Give good “objective” references that will provide positive feedback about you on inquiry. Get a great letter of reference from a previous employer to give to prospective employers. Keep in mind that all references are going to be good otherwise you wouldn’t list them, would you? A “great” one is from someone who gives some detail as to why you would be a great asset to a new employer.

Have examples and stories to tell in an interview of how you learned something or how you solved a problem in a previous position.

Finally, always have a few questions to ask about the company and the position. This shows you have done some research and it shows your desire and ability to contribute to the company.

Are you ready to move up into a new job and are you prepared to make that happen in 2018? What are you doing right now to open the door?

Related posts:
The Scary Unproductive Attitudes That Sabotage Your Work
How NOT to Get a Raise at Work
Make Your Next Job Interview a Big Success
Simple Things Can Help Advance Your Career


  1. Nice, Gary. Can’t argue with these 10 essential qualities. I especially like numbers 8 and 9. When we moved down to Charlotte and I got a data analyst job, I teamed up very quickly with another analyst and started collaborating on the various programming challenges we were facing. It wasn’t anything formal, I would just let him know what process I was trying to automate or streamline and he would do likewise. And then we would help each other achieve our goals. Pretty soon we went from solving small challenges to solving big challenges. And, then, as our respective managers saw our productivity grow, they began to mention our names to other managers. Pretty soon, analysts in other cities were calling us about the problems they were facing. It was all very collegial and very rewarding. It was fun being known as a “guru” of sorts. Great post, my friend. Would be that the majority of America’s job seekers take these qualities to heart, especially America’s young job seekers. Cheers.
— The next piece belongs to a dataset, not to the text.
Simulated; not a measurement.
{"formula": "K7O2Br3", "space_group": "I4/mmm", "property": "refractive index and optical absorption", "method": {"name": "r²SCAN+rVV10 by independent particles, moved to HSE06's gap, without excitons, local fields, phonons or spin–orbit coupling", "program": "dft", "known_error": "In our tests on 54 crystals with direct gaps over 1.2 eV, it missed the refractive index measured below the gap by 3% on average, while Abbe numbers were about a quarter too high, and absorption near the edge was often only half the measured."}, "notes": ["The onsets share the error of HSE06's gap. In our tests on 150 semiconductors to which it gave 1 to 4 eV, HSE06 missed the measured gap by 0.3 eV on average, and was up to about 1 eV too narrow in ionic ones.", "The remaining notes are on the crystal's structure and ground state.", "The gap in r²SCAN+rVV10 is typically 20 to 30% too narrow, by our tests."], "values": {"refractive_index_at_long_wavelengths": 1.62, "electronic_permittivity": 2.64, "refractive_index_at_589_nm": 1.69, "refractive_index_at_589_nm_by_polarisation": {"across c": 1.68, "along c": 1.69}, "birefringence_at_long_wavelengths": 0.013, "birefringence_at_589_nm": 0.004, "abbe_number": null, "onset_of_direct_absorption_at_1_per_μm_eV": 2.35, "onset_above_band_gap_eV": 0.15, "onset_of_direct_absorption_at_10_per_μm_eV": 5.68, "direct_absorption_at_589_nm_per_μm": 0, "efficiency_of_an_ideal_solar_cell_0.5_μm_thick_by_direct_absorption_percent": 13.9}, "structure": {"cell": {"a": 5.123, "c": 26.571}, "sites": [["K", "2a", 0, 0, 0], ["K", "4e", 0, 0, 0.1926], ["K", "8g", 0, 0.5, 0.0956], ["O", "4e", 0, 0, 0.0979], ["Br", "2b", 0, 0, 0.5], ["Br", "4e", 0, 0, 0.3166]], "relaxed_in": "r²SCAN+rVV10", "starting_structure": "a calculated one, made by putting other elements into a structure from the Materials Project or the Crystallography Open Database and relaxing it with the learned potential PET-OMat"}, "ground_state": {"method": "r²SCAN+rVV10", "program": "dft", "energy_above_hull_meV_per_atom": 1, "magnetic_order": "none"}, "notes_on_the_results": {"notes": ["Every transition is moved up by 0.89 eV, which makes the least direct gap 2.20 eV, as in HSE06. That is also its band gap.", "The transition across r²SCAN+rVV10's least direct gap, at Γ, is weak: its Kane energy 2|p|²/m is 0.32 eV, as a mean over polarisations (0.48 across c and 0.00 along c). That is summed over the 2 transitions within about 0.03 eV of the lowest. No transition at that point up to 3.0 eV higher has a mean Kane energy of 1 eV.", "Some polarisation reaches 1 per μm at 2.25 eV, and at 2.49 eV all of them do, a spread of 0.23 eV. By axis, it is first reached at 2.25 eV across c and 2.49 eV along c.", "Up to 9 eV, the mean ε₂, smoothed by 0.1 eV, has a peak of 3.0 at 8.4 eV.", "The mean index rises by 0.0340 from 656 to 486 nm, for an Abbe number of 20.2, which doesn't count, since the crystal absorbs at or near those wavelengths.", "Sunlight (AM1.5G) offers 10.7 mA/cm² above the band gap of 2.20 eV, of which a film 500 nm thick on a mirror, with no reflection at its front, absorbs 8.0. With only the radiative loss of a perfect absorber with that gap, a film's efficiency would be 13.9%."]}, "run_times": {"this_property": ["HSE06 single point with band energies (12 atoms, 49 k-points, bands at 4 k-points): 16 s on 16 vCPUs (AMD EPYC).", "r²SCAN+rVV10 single point with independent-particle optics (12 atoms, 64 k-points, 110 bands, k·p interpolation between the k-points): 58 s on 4 vCPUs (Intel Xeon).", "r²SCAN+rVV10 single point with independent-particle optics (12 atoms, 64 k-points, 1 k-point for the optics, 20 empty bands): 38 s on 4 vCPUs (Intel Xeon).", "Together these used 11 vCPU-minutes."]}}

    1. Thanks for the kind words, Mr. Groovy. Your story reinforces my gut instincts and my own experience. On the surface you might think that many of these traits would be obvious, but I think for every person that thinks that way, there’s another who never thinks about it. So it’s up to us to spread the word.

  2. Your strong communication skills also play a role in networking. This practice involves interaction with your current contacts, as well as reaching out to gain new ones, in order to increase your odds of landing a great job. Networking is far more advantageous to your job search than going it alone.